# Orbit-stabiliser theorem

https://arbital.com/p/orbit_stabiliser_theorem

by Patrick Stevens Jun 19 2016 updated Jul 1 2016

The Orbit-Stabiliser theorem tells us a lot about how a group acts on a given element.

[summary: A group action of a group $G$ acting on a set $X$ describes how $G$ sends elements of $X$ to other elements of $X$. Given a specific element $x \in X$, the stabiliser is all those elements of the group which send $x$ back to itself, and the orbit of $x$ is all the elements to which $x$ can get sent.
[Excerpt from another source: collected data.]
First-principles data

monoclinic Ca₄GeBr₄ (C2/m, no. 12) by r²SCAN+rVV10 shifted to the HSE06 gap => refractive index n (λ → ∞) 2.34, ion-clamped dielectric constant 5.49, refractive index at 589 nm 2.78, static electronic birefringence 0.172, birefringence at 589 nm 0.101, direct-transition absorption onset at α = 1 × 10⁴ cm⁻¹ 1.11 eV
orthorhombic Ga₃Ru₄Nb (Pmmm, no. 47) by DFT-r2SCAN => unscreened plasma frequency 4.35 eV, √⟨v_F²⟩ 4.82 ×10⁵ m/s, resistivity–mean free path product (ρλ) 13.3 ×10⁻¹⁶ Ω m², smallest intraband plasma frequency 3.45 eV, largest intraband plasma frequency 5.29 eV, resistivity–mean free path product along the best axis 9.55 ×10⁻¹⁶ Ω m²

Computed values

According to HISS, chlorine substituting for oxygen in amorphous InGaZnO₄ (O site with Ga, Zn and In neighbors at 1.82, 2.01 and 2.11 Å in the pristine host, Fermi level at the CBM, relative to ½Cl₂ and ½O₂) (remark: a learned potential made the glass; not checked against measurements; one site in one model; the ion has left its site, so it's more like an interstitial near a neutral vacancy) has a formation energy in charge state -1 of 2.83 eV.

At the rev-vdW-DF2 level, adsorbed SiN on Rh(111) (remark: this method missed its lab check) shows a ΔE_form with NH₃, SiH₄ and H₂ gases as the energy reference of -0.61 eV.

According to HISS, an O vacancy in the near-interface region of amorphous HfO₂ on a single WSe₂ layer (within amorphous HfO₂ at 4.2 Å from interface 2, bonded neighbors of site: 3 Hf, EF − EV(monolayer WSe₂) = 0, vs. molecular O₂) (remark: one site in one model; not converged with the cell's size; not checked against measurements) has a defect formation energy in charge state 0 of 6.58 eV.

At the HISS level, a substitutional chlorine impurity (Cl_O) in an amorphous oxide of In and Zn in the atomic ratio 5:1 (in place of an O atom that had three In neighbors at 2.10, 2.11 and 2.15 Å, Fermi level at the bottom of the conduction band, with 1/2 Cl₂ and 1/2 O₂ as references) (remark: a learned potential made the glass; not checked against measurements; one site in one model; may include the glass's own relaxation) shows a formation energy in charge state +1 of 1.38 eV.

First-principles data

rev-vdW-DF2 gives VSiCSn (R3m) a formation enthalpy of 0.6 eV atom⁻¹.
PBEsol predicts that HfNbMo2C2 (P3m1) has a formation enthalpy of -0.4 eV atom⁻¹.
MACE-MPA-0 (machine-learned potential) predicts that Pb$_{2}$SnSe$_{2}$Te (Immm, orthorhombic) has a formation enthalpy of -0.5 eV atom⁻¹.
SevenNet-l3i5 (machine-learned potential) gives CuSnO$_{2}$ (P4mm, tetragonal) (remark: doubtful: it includes the strain energy of another functional's geometry) a formation enthalpy of -0.8 eV atom⁻¹.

This theorem tells you that $G$ is divided into equal-sized pieces using $x$. Each piece "looks like" the stabilizer of $x$ (and is the same size), and the orbit of $x$ tells you how to "move the piece around" over $G$ in order to cover it.

Put another way, each element $y$ in the orbit of $x$ is transformed "in the same way" by $G$ relative to $y$.

This theorem is closely related to Lagrange's Theorem. ]

[summary(Technical): Let $G$ be a finite Group, acting on a set $X$. Let $x \in X$. Writing $\mathrm{Stab}_G(x)$ for the stabiliser of $x$, and $\mathrm{Orb}_G(x)$ for the orbit of $x$, we have $$|G| = |\mathrm{Stab}_G(x)| \times |\mathrm{Orb}_G(x)|$$ where $| \cdot |$ refers to the size of a set.]

Let $G$ be a finite Group, acting on a set $X$. Let $x \in X$. Writing $\mathrm{Stab}_G(x)$ for the stabiliser of $x$, and $\mathrm{Orb}_G(x)$ for the orbit of $x$, we have $$|G| = |\mathrm{Stab}_G(x)| \times |\mathrm{Orb}_G(x)|$$ where $| \cdot |$ refers to the size of a set.

This statement generalises to infinite groups, where the same proof goes through to show that there is a bijection between the left cosets of the group $\mathrm{Stab}_G(x)$ and the orbit $\mathrm{Orb}_G(x)$.

# Proof

Recall that the Stabiliser is a subgroup of the parent group.

Firstly, it is enough to show that there is a bijection between the left cosets of the stabiliser, and the orbit. Indeed, then $$|\mathrm{Orb}_G(x)| |\mathrm{Stab}_G(x)| = |\{ \text{left cosets of} \ \mathrm{Stab}_G(x) \}| |\mathrm{Stab}_G(x)|$$ but the right-hand side is simply $|G|$ because an element of $G$ is specified exactly by specifying an element of the stabiliser and a coset. (This follows because the cosets partition the group.)

## Finding the bijection

Define $\theta: \mathrm{Orb}_G(x) \to \{ \text{left cosets of} \ \mathrm{Stab}_G(x) \}$, by $$g(x) \mapsto g \mathrm{Stab}_G(x)$$

This map is well-defined: note that any element of $\mathrm{Orb}_G(x)$ is given by $g(x)$ for some $g \in G$, so we need to show that if $g(x) = h(x)$, then $g \mathrm{Stab}_G(x) = h \mathrm{Stab}_G(x)$. This follows: $h^{-1}g(x) = x$ so $h^{-1}g \in \mathrm{Stab}_G(x)$.

The map is injective: if $g \mathrm{Stab}_G(x) = h \mathrm{Stab}_G(x)$ then we need $g(x)=h(x)$. But this is true: $h^{-1} g \in \mathrm{Stab}_G(x)$ and so $h^{-1}g(x) = x$, from which $g(x) = h(x)$.

The map is surjective: let $g \mathrm{Stab}_G(x)$ be a left coset. Then $g(x) \in \mathrm{Orb}_G(x)$ by definition of the orbit, so $g(x)$ gets taken to $g \mathrm{Stab}_G(x)$ as required.

Hence $\theta$ is a well-defined bijection.